Desktop Metal Reports Decline in Q3 FY23 Revenue, Adjusts Full-Year Outlook
Desktop Metal, Inc. DM, a prominent player in the 3D printing industry, headquartered in Burlington, Massachusetts, has reported its financial outcomes for the third quarter of fiscal year 2023. A notable 9.2% year-over-year reduction in revenue, amounting to $42.75 million, was announced, falling short of the industry consensus forecast of $49.77 million.
Factors Influencing Q3 Earnings
The lower-than-expected revenues can be chiefly attributed to diminished product sales, alongside the strategic shift by the company towards prioritizing high-margin product sales.
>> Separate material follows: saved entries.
DFT results

crystal  system  theory  remark  result
TiN (100), bare  reaction [C2H5O]* + MoO2Cl2 → Cl* + [C2H5O]MoO2Cl at a full inhibitor layer of ethanol (bound by EtOH → C2H5O* + ½ H2; 6.7 per nm²), 1.78 nm² cell, gas at 10 Pa  transition-state theory on optB88-vdW//r2SCAN+rVV10  not checked against measurements; its electronic state is in doubt; the adsorbed precursor is ionized, so this holds only at about one per cell; with estimated vibrations  base-10 logarithm of the per-site net rate in s⁻¹ at 250 °C, assuming no competing reactions -12.3; base-10 logarithm of the per-site net rate in s⁻¹ at 400 °C, assuming no competing reactions -10.0; base-10 logarithm of the per-site net rate in s⁻¹ at 550 °C, assuming no competing reactions -8.5
W (110), bare  reaction MoCl5 → MoCl4* + Cl* at a full inhibitor layer of acetic acid (bound by AcOH → C2H3O2* + ½ H2; 7.4 per nm²), 1.48 nm² cell, gas at 10 Pa  transition-state theory on optB88-vdW//r2SCAN+rVV10  not checked against measurements; each molecule is taken to wait as the bound ion; from a constrained structure, not a true saddle; the adsorbed precursor is ionized, so this holds only at about one per cell; the final products' energy is unknown; the inhibitors move aside, over an unknown barrier; with estimated vibrations  base-10 logarithm of the per-site net rate in s⁻¹ at 250 °C, assuming no competing reactions -29.8; base-10 logarithm of the per-site net rate in s⁻¹ at 400 °C, assuming no competing reactions -21.9; base-10 logarithm of the per-site net rate in s⁻¹ at 550 °C, assuming no competing reactions -18.2
amorphous HfO2 with 6.7 OH/nm²  reaction C3H9OSi* + H2O → C3H10OSi + OH* at a full inhibitor layer of chlorotrimethylsilane (bound by SiMe3Cl + H* → SiC3H9* + HCl; 2.5 per nm²), 1.19 nm² cell, gas at 10 Pa  transition-state theory on rev-vdW-DF2//r2SCAN+rVV10  r2SCAN+rVV10 missed its lab check on layers' densities and losses; one patch of a glass that a learned potential made  base-10 logarithm of the per-site net rate in s⁻¹ at 150 °C, assuming no competing reactions -0.9; base-10 logarithm of the per-site net rate in s⁻¹ at 250 °C, assuming no competing reactions -0.7; base-10 logarithm of the per-site net rate in s⁻¹ at 350 °C, assuming no competing reactions -0.5; base-10 logarithm of the per-site net rate in s⁻¹ at 450 °C, assuming no competing reactions -0.4
amorphous SiO2 with 4.1 OH/nm²  reaction O-H* + RuCpEt(CO)2 → O-RuEt(CO)2* + CpH (RuCpEt(CO)2 = dicarbonyl(cyclopentadienyl)(ethyl)ruthenium) at a full inhibitor layer of (dimethylamino)trimethylsilane (bound by SiMe3(NMe2) + H* → SiC3H9* + C2H7N; 2.8 per nm²), less one molecule per cell,, 1.45 nm² cell, gas at 10 Pa  transition-state theory on optB88-vdW//r2SCAN+rVV10  not checked against measurements; one patch of a glass that a learned potential made; the slab has a lower form; with estimated vibrations  base-10 logarithm of the per-site net rate in s⁻¹ at 150 °C, assuming no competing reactions -12.7; base-10 logarithm of the per-site net rate in s⁻¹ at 250 °C, assuming no competing reactions -10.0; base-10 logarithm of the per-site net rate in s⁻¹ at 350 °C, assuming no competing reactions -8.2
amorphous Si3N4 with 4.3×10¹⁴ cm⁻² NH2 and 4.3×10¹⁴ cm⁻² NH  reaction [C5H9O2]* + Hf(NMe2)4 → NMe2* + [C5H9O2]Hf(NMe2)3 (Hf(NMe2)4 = tetrakis(dimethylamido)hafnium) at a full inhibitor layer of pivalic acid (bound by tBuCOOH + NH2* → C5H9O2* + NH3; 3.4 per nm²), less one molecule per cell,, 1.16 nm² cell, gas at 10 Pa  transition-state theory on rev-vdW-DF2//r2SCAN+rVV10  not checked against measurements; from a constrained structure, not a true saddle; its edge-sharing tetrahedra may be unusually reactive; one patch of a glass that a learned potential made; the final products' energy is unknown; the slab has a lower form; with estimated vibrations  base-10 logarithm of the per-site net rate in s⁻¹ at 150 °C, assuming no competing reactions -44.5; base-10 logarithm of the per-site net rate in s⁻¹ at 250 °C, assuming no competing reactions -37.3; base-10 logarithm of the per-site net rate in s⁻¹ at 350 °C, assuming no competing reactions -32.4
amorphous MoO3 with 4.1 × 10¹⁴ OH/cm² (model of Mo native oxide)  reaction O-H* + MoO2Cl2 → O-MoO2Cl* + HCl, 1.46 nm² cell, gas at 10 Pa  transition-state theory on HSE06-D3(BJ)//r2SCAN+rVV10  r2SCAN+rVV10 missed its lab check on sticking probabilities; an upper limit; from a constrained structure, not a true saddle; one patch of a glass that a learned potential made; with estimated vibrations  base-10 logarithm of the per-site net rate in s⁻¹ at 150 °C, assuming no competing reactions -4.5; base-10 logarithm of the per-site net rate in s⁻¹ at 250 °C, assuming no competing reactions -3.7; base-10 logarithm of the per-site net rate in s⁻¹ at 350 °C, assuming no competing reactions -3.2; base-10 logarithm of the per-site net rate in s⁻¹ at 450 °C, assuming no competing reactions -2.8
Ru (0001), bare  reaction [C6H15O3Si]* + HfCl4 → Cl* + [C6H15O3Si]HfCl3* at a full inhibitor layer of trimethoxy(propyl)silane (bound by Si(nPr)(OMe)3 → SiC6H15O3* + ½ H2; 1.9 per nm²), 1.57 nm² cell, gas at 10 Pa  transition-state theory on rev-vdW-DF2//r2SCAN+rVV10  not checked against measurements; from a constrained structure, not a true saddle; other bonds change too; the product can fall back, so it assumes a further step that takes 1 s; with estimated vibrations  base-10 logarithm of the per-site net rate in s⁻¹ at 150 °C, assuming no competing reactions -4.5; base-10 logarithm of the per-site net rate in s⁻¹ at 250 °C, assuming no competing reactions -6.1; base-10 logarithm of the per-site net rate in s⁻¹ at 350 °C, assuming no competing reactions -7.2
amorphous Ta2O5 with 4.7 OH/nm²  reaction O-H* + Hf(MeCp)2Me(OMe) → O-Hf(MeCp)2(OMe)* + CH4 (Hf(MeCp)2Me(OMe) = methoxo(methyl)bis(methylcyclopentadienyl)hafnium), 1.27 nm² cell, gas at 10 Pa  transition-state theory on ωB97M-V//r2SCAN+rVV10  r2SCAN+rVV10 missed its lab check on sticking probabilities; one patch of a glass that a learned potential made; the adsorbed molecule has a nearly broken bond; the slab has a lower form  base-10 logarithm of the per-site net rate in s⁻¹ at 150 °C, assuming no competing reactions 4.1; base-10 logarithm of the per-site net rate in s⁻¹ at 250 °C, assuming no competing reactions 4.1; base-10 logarithm of the per-site net rate in s⁻¹ at 350 °C, assuming no competing reactions 4.0; base-10 logarithm of the per-site net rate in s⁻¹ at 450 °C, assuming no competing reactions 3.8
amorphous Al2O3 with 7.2 OH/nm²  reaction O-H* + MoCl5 → O-MoCl4* + HCl at a full inhibitor layer of butylsilane (bound by SiH3(nBu) + H* → SiC4H11* + H2; 2.7 per nm²), 1.11 nm² cell, gas at 10 Pa  transition-state theory on HSE06-D3(BJ)//r2SCAN+rVV10  not checked against measurements; an unconfirmed saddle; one patch of a glass that a learned potential made; the separated products may be too high; the slab has a lower form; with estimated vibrations  base-10 logarithm of the per-site net rate in s⁻¹ at 250 °C, assuming no competing reactions -3.2; base-10 logarithm of the per-site net rate in s⁻¹ at 400 °C, assuming no competing reactions -3.0; base-10 logarithm of the per-site net rate in s⁻¹ at 550 °C, assuming no competing reactions -2.9
Mo (110), bare  reaction C6H13* → C6H12 + H* at a full inhibitor layer of hexanethiol (bound by HexSH → C6H13* + S* + ½ H2; 2.6 per nm²), 1.54 nm² cell  transition-state theory on r2SCAN+rVV10  this method missed its lab check on layers' densities and losses; the loss may only thin the layer  base-10 logarithm of the per-site net rate in s⁻¹ at 150 °C, assuming no competing reactions 3.7; base-10 logarithm of the per-site net rate in s⁻¹ at 250 °C, assuming no competing reactions 6.6; base-10 logarithm of the per-site net rate in s⁻¹ at 350 °C, assuming no competing reactions 8.5; base-10 logarithm of the per-site net rate in s⁻¹ at 450 °C, assuming no competing reactions 9.8
AlN(0001), with NH2 on three in four of the top Al atoms and NH3 on the rest  reaction NH2* + Hacac → acac* + NH3 (Hacac = acetylacetone (enol)), 1.00 nm² cell, gas at 10 Pa  transition-state theory on HSE06-D3(BJ)//r2SCAN+rVV10  r2SCAN+rVV10 missed its lab check on sticking probabilities; an upper limit; from a constrained structure, not a true saddle; the polar slab has an unscreened field; with estimated vibrations  base-10 logarithm of the per-site net rate in s⁻¹ at 150 °C, assuming no competing reactions -39.5; base-10 logarithm of the per-site net rate in s⁻¹ at 250 °C, assuming no competing reactions -31.9; base-10 logarithm of the per-site net rate in s⁻¹ at 350 °C, assuming no competing reactions -26.8; base-10 logarithm of the per-site net rate in s⁻¹ at 450 °C, assuming no competing reactions -23.0
Cu2O(100) surface bearing 5.6 bridging OH groups per nm², representing the native oxide of copper  reaction Ru(acac)2(CO)2 → Ru(acac)(CO)2* + acac* (Ru(acac)2(CO)2 = bis(acetylacetonato)dicarbonylruthenium), 1.43 nm² cell, gas at 10 Pa  transition-state theory on r2SCAN+rVV10  this method missed its lab check on sticking probabilities; a lower path may exist; the product can fall back, so it assumes a further step that takes 1 s; with estimated vibrations  base-10 logarithm of the per-site net rate in s⁻¹ at 150 °C, assuming no competing reactions -12.0; base-10 logarithm of the per-site net rate in s⁻¹ at 250 °C, assuming no competing reactions -12.8; base-10 logarithm of the per-site net rate in s⁻¹ at 350 °C, assuming no competing reactions -13.4; base-10 logarithm of the per-site net rate in s⁻¹ at 450 °C, assuming no competing reactions -13.9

However, this downturn was partly mitigated by an uptick in service sales.
Performance Metrics
Adjusted net loss per share stood at $0.08, a deviation from the predicted $0.05. The adjusted net loss narrowed to $24.51 million from the previous year's $33.05 million. Reflecting improvements, the Q3 GAAP gross margin was reported at 4.5%, with an adjusted gross margin of 21.9%, marking an improvement of 193 basis points year-over-year. Adjusted EBITDA recorded at $20.5 million also noted substantial enhancement, by $7.7 million when compared to the third quarter of the previous year.
Leadership Commentary
Ric Fulop, Founder and CEO of Desktop Metal, remarked on the third-quarter revenue as being unsatisfactory not only for Desktop Metal but for the additive manufacturing sector at large. Yet, he expressed pride in the cost reduction measures amounting to $100 million on an annualized basis, executed by the team since June 2022. Despite the revenue softness in the quarter, Fulop underscored the sturdy performance of recurring revenue streams and their contribution to the adjusted EBITDA's positive shift, paving the way towards an anticipated breakeven in the final quarter of 2023.
Revised Fiscal Year 2023 Outlook
Consequently, Desktop Metal has recalibrated its revenue expectations for fiscal year 2023 to range between $187 million and $207 million, scaled down from the prior projection of $210 million to $260 million, as opposed to a consensus estimate of $212.18 million. Additionally, the forecast for Adjusted EBITDA has been adjusted to lie between $(70) million and $(50) million, compared to the previous outlook of $(50) million to $(25) million. The company maintains optimism about accomplishing Adjusted EBITDA breakeven before the end of 2023.
Stock Performance
In the wake of these announcements, DM shares experienced a rise, trading higher by 6.05% at $0.9606 in the latest session.